Prof Rao and her students developed a computational representation for raga grammar that can be applied to analyse audio recordings of performances. It could be useful for musicologists and as a teaching aid. Further, the analyses of performance recordings on the dimensions of tempo and rhythm have helped to create rich annotations that can be used for search and navigation within music archives.

Prof Rao and her team are also working on determining the goodness of a tabla bol based on a recorded reference database. When further refined, it could help students determine if what they play while practising is correct or not.

“Practicing with a guru daily may not be possible for students in today’s times. Such tools can act as good complementary tools for self-learning,” remarks the award-winning Hindustani classical musician Mahesh Kale.

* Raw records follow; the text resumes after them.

{"formula": "Al3PAsSb", "sg": "Cm, no. 8", "xc": "HSE06 hybrid DFT", "computed E_g [eV]": 1.32}
{"formula": "AgHgBiF6", "sg": "P3, no. 143", "xc": "r2SCAN meta-GGA", "remark": "without LO-TO splitting", "highest phonon wavenumber at q = 0 (without LO–TO splitting) [cm^-1]": 393}
{"formula": "Ti2MnVPt4", "sg": "Cmmm, no. 65", "xc": "DFT (PBEsol)", "remark": "doubtful", "lowest zone-centre optic mode frequency (negative when imaginary) [cm^-1]": 96.88}
{"formula": "SrRu2S4O2", "sg": "C2", "case": "-2% biaxial strain in the (001) plane", "xc": "r2SCAN+SOC", "density of electronic states g(E) within roughly 0.2 eV on either side of the Fermi level [states/eV per atom]": 0.535, "E_strain [meV atom⁻¹]": 7.966, "⟨σ_∥⟩ (tension positive) [GPa]": -3.330}
{"formula": "Cu3O", "sg": "P-31m", "case": "at 3 GPa", "xc": "HISS", "remark": "doubtful", "computed E_g [eV]": 0.73}
{"formula": "Sr3ZnGa3Si2", "sg": "P-62m, no. 189", "xc": "DFT (PBEsol)", "lowest zone-centre optic mode frequency (negative when imaginary) [cm^-1]": 62.98}
{"formula": "PbSi5C6", "sg": "Pmm2, no. 25", "xc": "EV93", "remark": "doubtful", "orientationally averaged electronic relative permittivity ε_r,∞": 7.995, "long-wavelength refractive index n_∞ averaged over polarisation directions": 2.828}
{"formula": "HgAlTeI", "sg": "P3m1, no. 156", "xc": "WC", "computed E_g [eV]": 1.75}
{"formula": "MnGa4", "sg": "Im-3m", "case": "+1% biaxial strain in the (001) plane", "xc": "r2SCAN+rVV10", "density of electronic states g(E) within roughly 0.4 eV on either side of the Fermi level [states/eV per atom]": 0.246, "largest local spin magnetic moment μ_spin [μ_B]": 1.994, "E_strain [meV atom⁻¹]": 1.954, "⟨σ_∥⟩ (tension positive) [GPa]": 1.802, "measured": "unstrained MnGa4 (cubic PtHg4 type, Im-3m): ordered moment 0.8 μB (for Mn, 1.5 K, neutron powder diffraction)"}
{"formula": "ordered MgS0.25Se0.75", "sg": "Amm2, no. 38", "xc": "SevenNet-l3i5 (machine-learned potential)", "average volume per atom [Å³/atom]": 26.0}
{"formula": "PbSi3CGe3", "sg": "Pmm2, no. 25", "case": "(100) biaxial strain, ε = +3.6%", "xc": "DFT (PBEsol)", "density of electronic states g(E) within roughly 0.2 eV on either side of the Fermi level [states/eV per atom]": 0.057, "E_strain [meV atom⁻¹]": 27.64, "⟨σ_∥⟩ (tension positive) [GPa]": 5.631}
{"formula": "WRhNi4", "sg": "F-43m, no. 216", "xc": "r2SCAN meta-GGA", "density of electronic states g(E) within roughly 0.2 eV on either side of the Fermi level [states/eV per atom]": 0.987, "intraband plasma frequency ω_p (isotropic average) [eV]": 3.118, "bulk resistivity × MFP, directional mean [10⁻¹⁶ Ω m²]": 10.72}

Calculated properties

We ran r2SCAN meta-GGA on half-Heusler HoPdSb and found that its volume is 23 Å³ per atom. When Sc$_5$ZrAs$_6$ (C2/m, No. 12) is calculated with r2SCAN meta-GGA, the volume is 20 Å³ per atom. When La$_3$SnO$_2$ (I4/mmm, No. 139) is calculated with r2SCAN meta-GGA, the volume is 24 Å³ per atom. We ran r2SCAN meta-GGA on LiMgCd$_6$ (P$\bar{6}$m2, No. 187) and found that its volume is 20 Å³ per atom. We ran r2SCAN meta-GGA on Sc$_4$ZrCu$_5$ (P4/mmm, No. 123) and found that its volume is 17 Å³ per atom. When SrCo$_2$O$_4$ (P2$_1$/m, No. 11) is calculated with r2SCAN+U, the volume is 11 Å³ per atom. When BaRhAgSb$_2$ (P4/nmm, No. 129) is calculated with r2SCAN+rVV10, the volume is 25 Å³ per atom. When PdAuS$_2$ (R$\bar{3}$m, No. 166) is calculated with r2SCAN meta-GGA, the volume is 20 Å³ per atom. When CsRbY$_2$Se$_4$ (P$\bar{6}$m2, No. 187) is calculated with r2SCAN+rVV10, the volume is 31 Å³ per atom. When CaLa$_4$As$_5$ (Immm, No. 71) is calculated with r2SCAN+rVV10, the volume is 29 Å³ per atom. When (NO$_2$)OsF$_6$ (Cmmm, No. 65) is calculated with r2SCAN+rVV10, the volume is 13 Å³ per atom. When Tl$_2$PbHfS$_4$ (C2/c, No. 15) is calculated with r2SCAN+rVV10, the volume is 25 Å³ per atom. Experimentally, it has a volume of 25.19 Å³/atom (296 K, diffraction).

total cross section for ionization by electron impact at 70 eV: 8.65 Å²
total cross section for ionization by electron impact at 100 eV: 8.72 Å²
total cross section for ionization by electron impact at 200 eV: 7.35 Å²
total cross section for ionization by electron impact at 500 eV: 4.57 Å²
total cross section for ionization by electron impact at 1000 eV: 2.84 Å²

gaseous BEt2, name: diethylboron
functional: binary-encounter-Bethe (BEB) theory on Hartree-Fock orbitals with an ωB97M-V threshold
remark: not checked against measurements
total cross section for ionization by electron impact at 50 eV: 12.7 Å²
total cross section for ionization by electron impact at 70 eV: 13.4 Å²
total cross section for ionization by electron impact at 100 eV: 12.9 Å²
total cross section for ionization by electron impact at 200 eV: 10.1 Å²
total cross section for ionization by electron impact at 500 eV: 5.84 Å²
total cross section for ionization by electron impact at 1000 eV: 3.52 Å²

gaseous Sr(C5Me5)2, name: bis(pentamethylcyclopentadienyl)strontium
functional: binary-encounter-Bethe (BEB) theory on Hartree-Fock orbitals with an ωB97M-V threshold
remark: not checked against measurements
total cross section for ionization by electron impact at 50 eV: 50.0 Å²
total cross section for ionization by electron impact at 70 eV: 52.3 Å²
total cross section for ionization by electron impact at 100 eV: 50.5 Å²
total cross section for ionization by electron impact at 200 eV: 39.5 Å²
total cross section for ionization by electron impact at 500 eV: 22.9 Å²
total cross section for ionization by electron impact at 1000 eV: 13.8 Å²

gaseous GaMe(OMe), name: methoxo(methyl)gallium
functional: binary-encounter-Bethe (BEB) theory on Hartree-Fock orbitals with an ωB97M-V threshold
remark: not checked against measurements
total cross section for ionization by electron impact at 50 eV: 9.65 Å²
total cross section for ionization by electron impact at 70 eV: 10.3 Å²
total cross section for ionization by electron impact at 100 eV: 10.2 Å²
total cross section for ionization by electron impact at 200 eV: 8.38 Å²
total cross section for ionization by electron impact at 500 eV: 5.16 Å²
total cross section for ionization by electron impact at 1000 eV: 3.23 Å²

Another of Prof Rao’s works features a melody-based classification of musical styles. Based on the pitch and energy characteristics extracted from the audio signals, the software could identify the music as Hindustani, Carnatic or Turkish while providing interesting insights on what exactly binds or separates these distinct traditions.

Input from experts from diverse backgrounds is crucial to Prof Rao’s work.

“Digital processing is just the mathematical processing of signals. We need inputs of experts in the field to make it useful. For example, it is essential to build a reference database that holds tabla bols, perceived as good or bad, by experts,” she notes. “We are not finding anything that musicians don’t know, we are just making it explicit,” she remarks.

Prof Rao continues to work on projects related to speech processing and music information retrieval and is also collaborating with several international researchers to use digital audio processing for multiple new applications in speech and music.


 

This article has been run past the researchers, whose work is covered, to ensure accuracy.